Predicting the outcome values for multilevel models via generated quantities block

I am running a multilevel model for scores of individuals over time. In the generated quantities block I have two methods that come to my mind when trying to “predict/ replicate” the data, called y_pred and y_pred1.

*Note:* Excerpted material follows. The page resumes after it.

Approximate values from a learned model for materials that may not exist

With ML-DFT (r2SCAN), we obtain for orthorhombic SrLaCu (Pmm2) a spectral width of the hyperbolic regime of 0.000 eV. With ML-DFT (r2SCAN), we obtain for tetragonal Li2Pd4GaAs3 (P-4m2) a spectral width of the hyperbolic regime of 0.000 eV. With ML-DFT (r2SCAN), we obtain for RuRh5Sb6 (P-1) a spectral width of the hyperbolic regime of 0.000 eV. Calculations on monoclinic Ba3AlGa2Ge3 (P21/c) with ML-DFT (r2SCAN) yield a spectral width of the hyperbolic regime of 0.003 eV. Calculations on rhombohedral Y2SnS (R-3m) with ML-r2SCAN+rVV10 yield a spectral width of the hyperbolic regime of 0.000 eV. With ML-DFT (r2SCAN), we obtain for tetragonal TiTaGe2As2 (P4mm) a spectral width of the hyperbolic regime of 0.000 eV. With ML-DFT (r2SCAN), we obtain for Gd2Co2Zn (Immm) a spectral width of the hyperbolic regime of 0.000 eV. Calculations on Tl2In (I4/mmm) with ML-DFT (r2SCAN) yield a spectral width of the hyperbolic regime of 0.000 eV. With ML-DFT (r2SCAN), we obtain for tetragonal BaMgFeSn2 (I-4m2) a spectral width of the hyperbolic regime of 0.000 eV. Calculations on tetragonal Zn4YRu3 (P4/mmm) with ML-DFT (r2SCAN) yield a spectral width of the hyperbolic regime of 0.000 eV. With ML-DFT (r2SCAN), we obtain for trigonal Y3MgGa (P3m1) a spectral width of the hyperbolic regime of 0.000 eV. Calculations on tetragonal ZrIn2Ir2 (P4/mbm) with ML-DFT (r2SCAN) yield a spectral width of the hyperbolic regime of 0.000 eV. Calculations on F2Zn3In (Cm) with ML-DFT (r2SCAN) yield a spectral width of the hyperbolic regime of 0.919 eV. Calculations on monoclinic Nb4C2O (C2/m) with ML-DFT (r2SCAN) yield a spectral width of the hyperbolic regime of 0.000 eV. Calculations on monoclinic Ho4Ni11In20 (C2/m) with ML-DFT (r2SCAN) yield a spectral width of the hyperbolic regime of 0.000 eV. Calculations on monoclinic SrAs6Bi2 (C2/m) with ML-r2SCAN+rVV10 yield a spectral width of the hyperbolic regime of 0.000 eV. Calculations on YCo2Ge (Pnma) with ML-DFT (r2SCAN) yield a spectral width of the hyperbolic regime of 0.000 eV. With ML-DFT (r2SCAN), we obtain for Ba4YCa5 (P4/mmm) a spectral width of the hyperbolic regime of 0.000 eV. With ML-DFT (r2SCAN), we obtain for orthorhombic Ag5GaSn2 (Pbam) a spectral width of the hyperbolic regime of 0.000 eV. With ML-r2SCAN+rVV10, we obtain for orthorhombic CeAsS (Pnma) a spectral width of the hyperbolic regime of 0.000 eV. Calculations on rhombohedral V10Fe9Ni2Pt3 (R3) with ML-DFT (r2SCAN) yield a spectral width of the hyperbolic regime of 0.000 eV. With ML-DFT (r2SCAN), we obtain for tetragonal ZrIr6Zn (P4/mmm) a spectral width of the hyperbolic regime of 0.000 eV. With ML-DFT (r2SCAN), we obtain for monoclinic Mg2Ir2B (C2/c) a spectral width of the hyperbolic regime of 0.000 eV. With ML-DFT (r2SCAN), we obtain for SbCu5Zn6 (P-3) a spectral width of the hyperbolic regime of 0.000 eV.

  int<lower=0> Ni; // number of observations
  int<lower=0> Nj; // number of individuals
  int<lower=0> cluster[Ni]; // individual ID
  vector[Ni] Y_ij; // Outcome score
  int<lower=0> p; // Number of auxilliary(independent) variables and intercept
  matrix[Ni,p] X_ij; // Design matrix of independent variables
  vector[Ni] X1_ij; // years before death vector
  int<lower=0> N_new; // number of posterior predictions

  real beta_0; // population intercept
  real u_0j[Nj]; // random effects for each individual
  real beta_1;
  real u_1j[Nj]; // differential effect of age for each individual 
  real<lower=0> sigma_u0; // standard deviation of random effects of intercepts
  real<lower=0> sigma_u1; // standard deviation of random effects of slopes
  vector[p] beta; // fixed effects for independent variables
  real<lower=0> sigma_v0; // standard deviation for random error

transformed parameters{
  vector[Nj] beta_0j; // varying intercepts by individuals
  vector[Nj] beta_1j; // varying slope for by individuals
  vector[Ni] mu_ij;
  for(j in 1:Nj)
    beta_0j[j] = beta_0 + u_0j[j];
  for(j in 1:Nj)
    beta_1j[j] = beta_1 + u_1j[j];
    mu_ij = beta_0j[cluster] + beta_1j[cluster].*X1_ij + X_ij* beta; // random intercept and slopes for individuals

  //Priors and hyper-priors
  u_0j ~ normal(0, sigma_u0);
  u_1j ~ normal(0, sigma_u1);
  sigma_u0 ~ normal(0, 2.5);
  sigma_u1 ~ normal(0, 2.5);
  sigma_v0 ~ normal(0, 2.5);
  beta_0 ~ normal(0,100);
  beta_1 ~ normal(0,100);
  beta ~ normal(0,100);
  Y_ij ~ normal(mu_ij, sigma_v0);

generated quantities {
  vector[Ni] y_pred; // predcitions for observed values
  vector[Ni] y_pred1; // ALTERNATE predcitions for observed values
  for(n in 1:Ni)
  y_pred[n] = normal_rng(mu_ij[n], sigma_v0);

  for(n in 1:Ni)
  y_pred1[n] = normal_rng(beta_0 + normal_rng(0, sigma_u0) + (beta_1 + normal_rng(0, sigma_u1)).*X1_ij[n] + X_ij[n]* beta, sigma_v0);


I understand that y_pred and y_pred1 are different, but which out of these two is the correct way of trying to predict the given data as part of post predictive checks. Or if both are incorrect?!

Thank you!

1 Like

y_pred is correct

1 Like

Excellent. Thank you!